Souraya Faas Latest to Switch to LPF
FOR IMMEDIATE RELEASE
March 26, 2019
Contact: Marcos Miralles,
Chairman, Libertarian Party of Florida
Contact: Souraya Faas
MIAMI – Marcos Miralles, chairman of the Libertarian Party of Florida, announced today the newest convert to the LPF, Souraya Faas, Miami-Dade County Republican Executive Committee Committeewoman for Dist. 32.
“As a Libertarian, I want to highlight the party and show people that they are Libertarians,” Faas said today. “I registered Republican since I was 18 because I thought I had to choose between one of the two major parties. But I’ve always considered myself a libertarian because I was conservative about some things, and moderate about others. I was in the Republican Liberty Caucus.”

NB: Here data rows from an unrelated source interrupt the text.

Simulation summary

## Sr2BaBN3 [P4/mmm]
LDA results
volume: 18 Å³ per atom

rhombohedral TaV2N3 (R32) by HSE06 hybrid DFT -> volume 9.2 A^3/atom
monoclinic SrB2S4 (Cc), N_S center (site 2 of 4), sublattice concentration 1/24 by HSE06 hybrid DFT -> calculated largest E_g near the Fermi energy 2.032 eV, calculated energy of the lowest unoccupied state relative to the highest occupied state 2.032 eV, total spin magnetic moment of the cell 1 μ_B
rhombohedral CoSnF6(10-10) slab (R-3), 4.5 Å thick film by DFT (PBEsol) -> ionization potential (IP) 6.28 eV
cubic perovskite BaMoO3 (Pm-3m), K_Ba center, dopant: K, 25% by HSE12 -> electronic density of states near the Fermi level (within about 0.4 eV) 0.275 states/eV per atom
monoclinic HgGa2S2Se2 (C2), Li_i^{0} center, simulation box of 35 atoms by r2SCAN meta-GGA -> calculated largest E_g near the Fermi energy 1.646 eV, calculated energy of the lowest unoccupied state relative to the highest occupied state 0.000 eV
monoclinic LaCoC2 (Cc), Ni_Co center, sublattice concentration 1/8 by HSE06 hybrid DFT -> substitution energy E_sub -0.53 eV
rhombohedral RuTlF6 (R-3m) by DFT (PBEsol) -> second-order elastic constant C44 4.56 GPa, largest on-site spin moment 1.712 μ_B, polycrystalline Poisson's ratio ν (Hill average) 0.332, polycrystalline P-wave velocity 2.198 km s⁻¹, polycrystalline transverse sound velocity 1.102 km s⁻¹, Debye temperature from elastic constants 145.2 K
orthorhombic Sn2CdTeS2 (Cmcm) by HSE06 hybrid DFT (remark: doubtful: the cell and its end members may not have kept one structure) -> mixing energy relative to Sn2CdS3 and Sn2CdTe3 in the I4/mmm structure 57.59 meV/atom
tetragonal Mg2SnSiAs4 (I-4) by DFT (PBEsol) -> formation energy -0.28 eV atom⁻¹
As5P (Aem2) by DFT-LDA -> lowest zone-center optical phonon frequency (negative if imaginary) 16.62 cm-1
orthorhombic Co4Ni (Immm) by DFT (PBEsol) -> formation energy 0.01 eV atom⁻¹
trigonal Ti4V2C3N3 (P3m1) by PET-MAD-S 1.6 (machine-learned potential) -> incompressibility 248 GPa
La4CoTe2 (I4/mmm) by PET-OMat-S (machine-learned potential) (remark: without LO-TO splitting) -> top zone-centre optical mode 151 cm-1
orthorhombic Sc2WBiO8(010) slab (Cmmm), 6.9 Å thick film by HSE06 hybrid DFT (remark: doubtful: it includes the strain energy of another functional's geometry) -> surface formation energy 0.45 J/m²
triclinic Ta8Nb2C5 (P-1), Ti_Ta center (site 1 of 4), sublattice concentration 1/16 by r2SCAN+rVV10 (remark: doubtful: it includes the strain energy of another functional's geometry) -> substitution energy E_sub -0.22 eV
Sr3Ta4O12 (Im-3) by r2SCAN meta-GGA -> cell length a 7.987 Å
HfGeTe, (100) film, about 10 Å thick, with Sn for the outermost Ge by HSE06 hybrid DFT (remark: doubtful) -> work function 4.30 eV
monoclinic Sc6GeSe2S3(010) slab (C2/m), 16.8 Å thick film by DFT-LDA (remark: doubtful: it includes the strain energy of another functional's geometry) -> surface formation energy 1.14 J/m²
orthorhombic Na2AuSb (Cmcm), As_Sb center, sublattice concentration 1/8 by HSE06 hybrid DFT -> calculated largest E_g near the Fermi energy 0.665 eV, calculated energy of the lowest unoccupied state relative to the highest occupied state 0.665 eV
hexagonal Nb3Te4 (P6_3/m), I_Te center (6-fold site), sublattice concentration 1/16 by DFT (PBEsol) -> electronic density of states near the Fermi level (within about 0.4 eV) 0.407 states/eV per atom
tetragonal LaNiGeN(100) slab (P4/nmm), 5.7 Å thick film by r2SCAN meta-GGA -> average nearest-neighbor distance ⟨d_NN⟩ 2.105 Å, vertical distance between the film's topmost and bottommost nuclei 4.171 Å, shortest interatomic distance d_min 1.892 Å
Be8HfZr3 (Fmmm) by OFR2 (remark: doubtful: it includes the strain energy of another functional's geometry) -> formation energy -0.20 eV atom⁻¹
Mn3Co2Pt2Ni5 (Pm), Au substituting for Pt (next to 4 Co, 4 Mn, 2 Ni and 2 Pt), 1 in 4 by GAM (remark: doubtful: it includes the strain energy of another functional's geometry) -> substitution energy E_sub 0.67 eV
rhombohedral In4AlN3P2(11-20) slab (R3m), 3.7 Å thick film by HSE06 hybrid DFT (remark: doubtful: it includes the strain energy of another functional's geometry) -> surface formation energy 0.33 J/m²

[PBE0-D3(BJ)//ωB97X-D3(BJ)] dissociative electron capture by gaseous WO2H to give WO2 + H⁻ (remark: not checked against measurements): thermochemical threshold energy at 0 K = 2.69 eV
[PBE0-D3(BJ)//ωB97X-D3(BJ)] O atom elimination from ReOBr upon gas-phase electron capture to leave the ReBr⁻ anion (remark: not checked against measurements; includes a large, rough spin-orbit shift): thermochemical threshold energy at 0 K = 4.86 eV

First-principles data

Crystal	Space group	Case	Method	Remark	Result
orthorhombic copper zinc silicon sulfide (Cu2ZnSiS4)	Pmn2_1	-	DFT (LDA)	doubtful: it includes the strain energy of another functional's geometry	formation energy from the elements -0.7 eV atom⁻¹
ZrCo2P2	I4/mmm	(100) surface, 3.7 Å film	DFT (LDA)	-	average DOS within approximately ±0.2 eV of the Fermi level 0.817 states/eV per atom; maximum atom-resolved spin moment 0.000 Bohr magnetons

Increasingly, politicians are choosing Libertarian to run for office. Faas joins Coconut Grove Village Councilwoman Courtney Omega as the latest
South Florida politician to switch from Republican to Libertarian Party during the past year. In 2012, Gov. Gary Johnson left the Republican Party to run for president as a Libertarian.
Faas, 37, has been active in politics most of her life. In 2016, she ran for president as a write-in Independent in 2016, but lost her lawsuit to get on the ballot in Texas. At the time, she was the youngest person and the first person of Arab descent to run for the office. Last year, she made a bid for U.S. Congress, but lost to incumbent Rep. Carlos Curbelo in the Republican Primary.
During the 2018 campaign, Faas denounced the U.S. intervention in the Syrian War and praised a House Democrat who opposed U.S. military involvement.
“Time and time again we see history repeating itself where, in the name of freedom and peace, wars have been provoked and fought for special interests,” she wrote in a RT op ed piece last year.
“The Libertarian Party is a place where diversity is valued and a place where everyone works together to enhance our community’s quality of life,” Miralles said.
Faas says she will continue to seek public office. “I feel like people have lost the perception of what it’s like to be a politician,” Faas said to the Miami Herald last year. 
“Politicians are no longer what they used to be: for the people,” she said today. “They are more worried about getting re-elected and listening to special interests than they are about listening to the people.”